Vietnam forecasts disbursed foreign direct investment to rise to a record this year as the government steps up efforts to attract factories to the Southeast Asian nation.
Disbursed FDI will exceed $16 billion this year, Deputy Minister of Planning and Investment Dang Huy Dong said in an interview in Hanoi on Thursday. Pledged foreign investment will increase up to $28 billion, he said. That compared with last year’s $24.4 billion of pledged foreign investment and a record high of disbursed FDI at $15.8 billion.
“FDI growth is very impressive so far this year and we expect it to continue,” Dong said. “We aim to draw more FDI into areas including export-oriented, energy and high-technology” by building a more business-friendly environment, he said.
Vietnam is shrugging off the uncertainty over the Trans-Pacific Partnership as low wages and a young workforce help retain its allure as a manufacturing base. The World Bank predicts economic growth will exceed 6 percent until 2019, among the world’s fastest.
Competition in Southeast Asia is intensifying as governments from the Philippines to Indonesia ramp up infrastructure spending. In Vietnam, Prime Minister Nguyen Xuan Phuc last week formed an economic advisory team, which includes economists from universities in the U.S., Japan and Singapore to help craft policies to boost growth. The central bank last month cut key policy interest rates for the first time in three years.

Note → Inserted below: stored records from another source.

Calculated properties

Q: What does r2SCAN on r2SCAN+rVV10 geometries give for a Br atom (bonded to Hf) of intact adsorbed HfBr4 on Ru(0001) with one hcp-bound O atom per four top-layer Ru atoms (2×2 periodicity) (areal coverage of 0.99 per square nanometer) (remark: partly dissociated, with a bond stretched by over 18%; a bond of the surface opens)?
A: The ground-state QTAIM charge of Br is -0.57 e, the Q_Bader of Br (final state, incl. core-hole charge) is 0.05 e and the Bader electrons gained by the adsorbate upon core-hole creation (overestimates the charge transfer) is 0.74.

Q: What does r2SCAN on r2SCAN+rVV10 geometries give for a Br atom (bonded to Br, and to Ir of the surface) of intact adsorbed Br2 on p(2×2)-O/Ir(111) (0.25 ML, fcc hollow) (areal coverage of 0.98 per square nanometer) (remark: at best metastable, as a reacted form is lower)?
A: The ground-state QTAIM charge of Br is 0.03 e, the Q_Bader of Br (final state, incl. core-hole charge) is 0.23 e and the Bader electrons gained by the adsorbate upon core-hole creation (overestimates the charge transfer) is 0.93.

Task: estimate the r2SCAN on r2SCAN+rVV10 geometries result for a Br atom (bonded to Ti; accepting an H bond from O; one of 4 alike) of intact adsorbed TiBr4 on α-Al2O3 (0001) (hydroxylated, bridging OH: 15.3 nm⁻²) (areal coverage of 0.73 per square nanometer).
Answer: ground-state QTAIM charge of Br -0.53 e, Q_Bader of Br (final state, incl. core-hole charge) 0.08 e, Bader electrons gained by the adsorbate upon core-hole creation (overestimates the charge transfer) 0.20 and range of initial-state Br 3d5/2 core-level shifts among like atoms (max − min) 0.15 eV

Q: What does r2SCAN on r2SCAN+rVV10 geometries give for a Br atom (in Br3Hf; bonded to Hf; accepting an H bond from N; one of 3 alike) of the adsorbed product of the step N-H* + HfBr4 → N-HfBr3* + HBr on β-Si3N4(0001) with 6.0 NH2 and 6.0 NH per nm² (coverage 0.67 per nm²) (remark: the product may have lower forms)?
A: The ground-state QTAIM charge of Br is -0.66 e, the Q_Bader of Br (final state, incl. core-hole charge) is 0.07 e, the Bader electrons gained by the adsorbate upon core-hole creation (overestimates the charge transfer) is 0.22 and the range of initial-state Br 3d5/2 core-level shifts among like atoms (max − min) is 0.62 eV.

Task: estimate the DFT-r2SCAN result for Br bound to the Cu vacancy in Al2Cu in I4/mcm (Br coordinated by 6 Al and 2 Cu, one Al atom displaced from its own site onto the Cu sublattice).
Answer: net Bader charge of bromine -0.99 e and volume of the Br atom's Bader basin 24.2 Å3

Task: estimate the r2SCAN on r2SCAN+rVV10 geometries result for a Br atom (bonded to 2 Ru and Al of the surface) of reacted HBr (split into Br (on Al and Ru) and H (on Ru)) on clean RuAl(110) slab (areal coverage of 1.00 per square nanometer) (remark: other products may be lower).
Answer: ground-state QTAIM charge of Br -0.48 e, Q_Bader of Br (final state, incl. core-hole charge) -0.03 e and Bader electrons gained by the adsorbate upon core-hole creation (overestimates the charge transfer) 0.55

Task: estimate the DFT-r2SCAN result for Br bound to the Si vacancy in TiSi2 in Fddd (Br coordination: 5 Ti + 9 Si).
Answer: net Bader charge of bromine -0.77 e and volume of the Br atom's Bader basin 18.6 Å3

Q: What does r2SCAN on r2SCAN+rVV10 geometries give for a Br atom (bonded to Ge of the surface) of reacted HBr (split into Br (on Ge) and H (on Ge)) on unpassivated germanium (100) in the p(2×2) tilted-dimer structure (areal coverage of 0.78 per square nanometer) (remark: other products may be lower)?
A: The ground-state QTAIM charge of Br is -0.48 e, the Q_Bader of Br (final state, incl. core-hole charge) is 0.13 e and the Bader electrons gained by the adsorbate upon core-hole creation (overestimates the charge transfer) is 0.39.

Q: What does r2SCAN on r2SCAN+rVV10 geometries give for a Br atom (bonded to Si and Co of the surface; one of 2 alike) of reacted Br2 (split into 2 × Br (on Co and Si)) on bare CoSi2(111), ending in a Si-Co-Si trilayer (coverage 0.91 per nm²) (remark: other products may be lower)?
A: The ground-state QTAIM charge of Br is -0.53 e, the Q_Bader of Br (final state, incl. core-hole charge) is -0.02 e and the Bader electrons gained by the adsorbate upon core-hole creation (overestimates the charge transfer) is 0.52.

Q: What does r2SCAN on r2SCAN+rVV10 geometries give for a Br atom (in Br4Hf; bonded to Hf, and to W of the surface; one of 2 alike) of reacted HfBr4 (split into Br2Hf (on W) and 2 × Br (on W)) on clean W(110) surface (areal coverage of 0.88 per square nanometer) (remark: other products may be lower)?
A: The ground-state QTAIM charge of Br is -0.61 e, the Q_Bader of Br (final state, incl. core-hole charge) is -0.04 e and the Bader electrons gained by the adsorbate upon core-hole creation (overestimates the charge transfer) is 0.69.

Task: estimate the r2SCAN on r2SCAN+rVV10 geometries result for a Br atom (bonded to Hf, and to 2 Cu of the surface; one of 2 alike) of intact adsorbed HfBr4 on clean Cu(111) surface (areal coverage of 1.14 per square nanometer).
Answer: ground-state QTAIM charge of Br -0.56 e, Q_Bader of Br (final state, incl. core-hole charge) -0.01 e and Bader electrons gained by the adsorbate upon core-hole creation (overestimates the charge transfer) 0.63

Q: What does DFT-r2SCAN give for Br bound to the Al vacancy in AlNi in Pm-3m (Br coordination: 8 Ni + 6 Al)?
A: The net Bader charge of bromine is -0.53 e and the volume of the Br atom's Bader basin is 17.0 Å3.

Task: estimate the r2SCAN on r2SCAN+rVV10 geometries result for a Br atom (bonded to In; one of 3 alike) of gaseous indium tribromide (InBr3) (isolated-molecule calculation).
Answer: ground-state QTAIM charge of Br -0.46 e and Q_Bader of Br (final state, incl. core-hole charge) 0.19 e

Task: estimate the r2SCAN on r2SCAN+rVV10 geometries result for a Br atom (in Br3Ti; bonded to Ti, and to Si of the surface; one of 2 alike) of reacted TiBr4 (split into Br3Ti (on Si) and Br (on Si)) on bare Si(100), with buckled dimers (p(2×2)) (coverage 0.85 per nm²) (remark: other products may be lower).
Answer: ground-state QTAIM charge of Br -0.61 e, Q_Bader of Br (final state, incl. core-hole charge) 0.00 e and Bader electrons gained by the adsorbate upon core-hole creation (overestimates the charge transfer) 0.30

Task: estimate the r2SCAN on r2SCAN+rVV10 geometries result for a Br atom (bonded to 2 Zn of the surface) of reacted HBr (split into Br (on Zn) and H (on O)) on clean amorphous InGaZnO4 surface (areal coverage of 0.86 per square nanometer) (remark: one small patch, and a learned potential made the glass; other products may be lower).
Answer: ground-state QTAIM charge of Br -0.55 e, Q_Bader of Br (final state, incl. core-hole charge) 0.12 e and Bader electrons gained by the adsorbate upon core-hole creation (overestimates the charge transfer) 0.33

The government aims to boost economic growth to 6.7 percent this year while the Asian Development Bank forecasts the nation’s economy will expand 6.3 percent.
“These FDI forecasts are realistic. With macro stability, low inflation rate, stable local currency—Vietnam is luring foreign investors more and more,” said Nguyen Mai, chairman of Vietnam’s Association of Foreign Invested Enterprises. “The government just needs to spur companies by helping them trim costs.”